Boss Encounters: Episode 2 — “I Paid The Developer But the Website Is Gone! Why?”

It’s Thursday afternoon. The office is quiet. I’m sipping black tea, reviewing maintenance audit results.

Then the call comes in.

He refuses to speak to the receptionist.

He won’t hang up either.

He insists on speaking to a supervisor — someone senior.

Me: “Yes, how can I help you?”

Caller: “My website has disappeared. I think you people took it down.”

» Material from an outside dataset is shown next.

Relaxed crystal structures

Hf3In (Pm-3m), relaxed in r2SCAN:
{"group": "Pm-3m", "cell": {"a": 4.413}, "sites": [["Hf", "3c", 0, 0.5, 0.5], ["In", "1a", 0, 0, 0]]}

HfTi2In (P4/mmm), relaxed in r2SCAN:
{"group": "P4/mmm", "cell": {"a": 4.323, "c": 4.154}, "sites": [["Ti", "2e", 0, 0.5, 0.5], ["Hf", "1c", 0.5, 0.5, 0], ["In", "1a", 0, 0, 0]]}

Me: “Sorry to hear that, sir. May I have the domain name?”

He gives it. I check.

DNS zone records: empty.

Website: not loading.

Something’s off.

Caller: “I paid a guy called Kevin to handle everything. He said he bought the domain, built the site, even did SEO.”

Me: “Do you have access to the domain or hosting logins?”

Caller: “No. Kevin had all that.”

Me: “Where is Kevin now?”

Caller: (Pause) “He blocked me.”

I ask for a vendor payment receipt. He sends one.

It’s a WhatsApp screenshot — an M-Pesa transfer:

KES 35,000 to ‘Kevin The Developer’.

That’s it.

No contract.

No domain access.

No backups.

No proof of ownership.

The Lesson?

Paying someone to build your website doesn't mean you own it.

If you're a business owner:

  • Get formal agreements with your developer.
  • Insist on domain and hosting credentials.
  • Request backups — and keep them.

If you're a developer or freelancer:

  • Be transparent. Don’t gatekeep client assets.
  • Use contracts. Set clear expectations early.
  • Empower your clients — don’t trap them.

Digital ownership matters.

 If you don’t control your domain and hosting, you don’t own your website — no matter what you paid.